Descriptions, Reviews, Etc.
Publisher Description:

Dissent and Authority in Early Modern Ireland: The English Problem from Bale to Shakespeare examines the problems that beset the Tudor administration of Ireland through a range of selected 16th century English narratives. This book is primarily concerned with the period between 1541 and 1603. This bracket provides a framework that charts early modern Irish history from the constitutional change of the island from lordship to kingdom to the end of the conquest in 1603. The mounting impetus to bring Ireland to a complete conquest during these years has, quite naturally, led critics to associate England's reform strategies with Irish Otherness. The preoccupation with this discourse of difference is also perceived as the Irish Problem, a blanket term broadly used to describe just about every aspect of Irishness incompatible with the English imperialist ideologies.

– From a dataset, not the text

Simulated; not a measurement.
{"formula": "Cu2AuZn2", "space_group": "C2/m", "property": "relaxed structure and formation energy", "method": {"name": "r²SCAN", "program": "dft", "known_error": "On alloys and other crystals with few anions or none in our tests, it missed measured formation enthalpies by 0.05 eV per atom and volumes by 1.5% on average. Its competing phases and elements may have used any of our builds. Put on one zero, their energies agreed within 0.13 meV per atom in nine of ten, but about one magnetic run in fifty ended in another state."}, "notes": ["A learned potential took the relaxation's first steps, and DFT finished it. No distortion of lower symmetry was looked for, except any that an order of spins or orbitals brings, so the crystal may be unstable against one.", "The values with spin–orbit coupling rest on a further run, with no atom moved. All the others leave it out.", "The hull is built from a list of measured and predicted phases of these elements, in the same method. Most of those were relaxed by a learned potential and then loosely by DFT, which in a few left the potential's cell as it was.", "In our tests the cohesive energies of 22 transition metals missed by 0.4 eV per atom on average, and a compound carries its elements' errors in proportion.", "The states at the Fermi level are averaged over about 0.1 eV.", "The formation energy is relative to fcc Cu, fcc Au and hcp Zn.", "Our list of phases has no other structure of this formula, so none was compared."], "structure": {"cell": {"a": 8.276, "b": 3.704, "c": 5.962, "beta": 132.07}, "sites": [["Cu", "4i", 0.1954, 0, 0.5954], ["Au", "2a", 0, 0, 0], ["Zn", "4i", 0.4109, 0, 0.2199]], "relaxed_in": "r²SCAN", "before_relaxation": {"source": "a calculated one from the Alexandria database", "space_group": "C2/m", "cell": {"a": 8.252, "b": 3.813, "c": 5.962, "beta": 130.89}, "sites": [["Cu", "4i", 0.1968, 0, 0.5969], ["Au", "2a", 0, 0, 0], ["Zn", "4i", 0.4106, 0, 0.2196]]}}, "values": {"formation_energy_eV_per_atom": -0.137, "energy_above_hull_meV_per_atom": 8, "cohesive_energy_eV_per_atom": 2.97, "band_gap_eV": 0.0, "states_at_fermi_level_per_eV_per_atom": 0.23, "unenhanced_sommerfeld_coefficient_mJ_per_K2_per_mol_of_atoms": 0.55, "density_g_per_cm3": 11.13, "volume_Å3_per_atom": 13.57, "magnetic_order": "none", "formation_energy_with_spin_orbit_eV_per_atom": -0.147, "band_gap_with_spin_orbit_eV": 0.0, "states_at_fermi_level_with_spin_orbit_per_eV_per_atom": 0.23, "dimensions_of_bonding": 3, "is_polar": false, "nearest_neighbours_Å": {"Cu–Zn": 2.59, "Au–Zn": 2.64}, "neighbours": {"Cu": "6 Zn at 2.59 to 2.85 Å, 3 Cu (1 at 2.61 and 2 at 2.63 Å) and 3 Au (2 at 2.73 and 1 at 2.74 Å) [cuboctahedron]", "Au": "6 Zn (4 at 2.64 and 2 at 2.70 Å) and 6 Cu (4 at 2.73 and 2 at 2.74 Å) [cuboctahedron]", "Zn": "6 Cu at 2.59 to 2.85 Å, 3 Zn (1 at 2.59 and 2 at 2.84 Å) and 3 Au (2 at 2.64 and 1 at 2.70 Å) [cuboctahedron]"}, "shortest_distances_of_other_pairs_Å": {"Au–Au": 3.7}, "lowest_mixture_of_other_formulas": [{"formula": "CuAuZn2", "space_group": "I-4m2", "share_of_atoms": 0.4, "formation_energy_eV_per_atom": -0.172, "structure_is_from": "Alexandria"}, {"formula": "Cu3Zn", "space_group": "I4/mmm", "share_of_atoms": 0.4, "formation_energy_eV_per_atom": -0.076, "structure_is_by_analogy": true}, {"formula": "AuZn", "space_group": "P2_13", "share_of_atoms": 0.2, "formation_energy_eV_per_atom": -0.232, "structure_is_by_analogy": true}], "energy_above_that_mixture_meV_per_atom": 8}, "notes_on_the_results": {"notes": ["The CuAuZn₂ in the mixture lies 15 meV per atom below a measured form, which is in space group Fm-3m (COD 1510118).", "The AuZn in the mixture lies 10 meV per atom below a measured form, which is in space group Pm-3m (COD 1510322).", "The relaxed crystal is itself among the listed phases, one from Alexandria.", "No lower state came from starting with parallel spins."]}, "run_times": {"relaxation_and_ground_state": ["The learned potential PET-MAD, first guess at the structure, which DFT may not use (5 atoms): 15 s on 4 vCPUs (AMD EPYC).", "r²SCAN single point, 5 runs (5 atoms): from 9 s (144 k-points, spin-polarised) to 20 s (1,296 k-points) on 4 vCPUs (AMD EPYC), summing to 70 s.", "r²SCAN relaxation, 2 runs (5 atoms): 11 s (600 k-points, 7 steps) and 15 s (1,296 k-points, 6 steps) on 16 vCPUs (AMD EPYC).", "r²SCAN single point with band energies (5 atoms, 672 k-points, bands at 814 k-points): 11 s on 16 vCPUs (AMD EPYC).", "r²SCAN single point with density of states (5 atoms, 288 k-points, 2,304-point k-mesh for the density of states): 8 s on 16 vCPUs (AMD EPYC).", "r²SCAN+SOC single point with density of states (5 atoms, 288 k-points, 2,304-point k-mesh for the density of states): 24 s on 16 vCPUs (AMD EPYC).", "Together these used 24 vCPU-minutes."]}}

The term stresses everything that is wrong with the Irish nation--Ireland was a problem to be resolved. This book takes a different approach towards the Irish Problem. Instead of rehashing the English government's complaints of the recalcitrant Irish and the long struggle to impose royal authority in Ireland, I posit that the Irish Problem was very much shaped and developed by a larger English Problem, namely English dissent within the English government. The discussions in this book focuse on the ways in which English writers articulated their knowledge and anxieties of the English Problem in sixteenth-century literary and historical narratives. This book reappraises the limitations of the Irish Problem, and argues that the crown's failure to control dissent within its own ranks was as detrimental to the conquest as the Irish Problem, if not more so, and finally, it attempts to demonstrate how dissent translate into governance and conquest in early modern Ireland.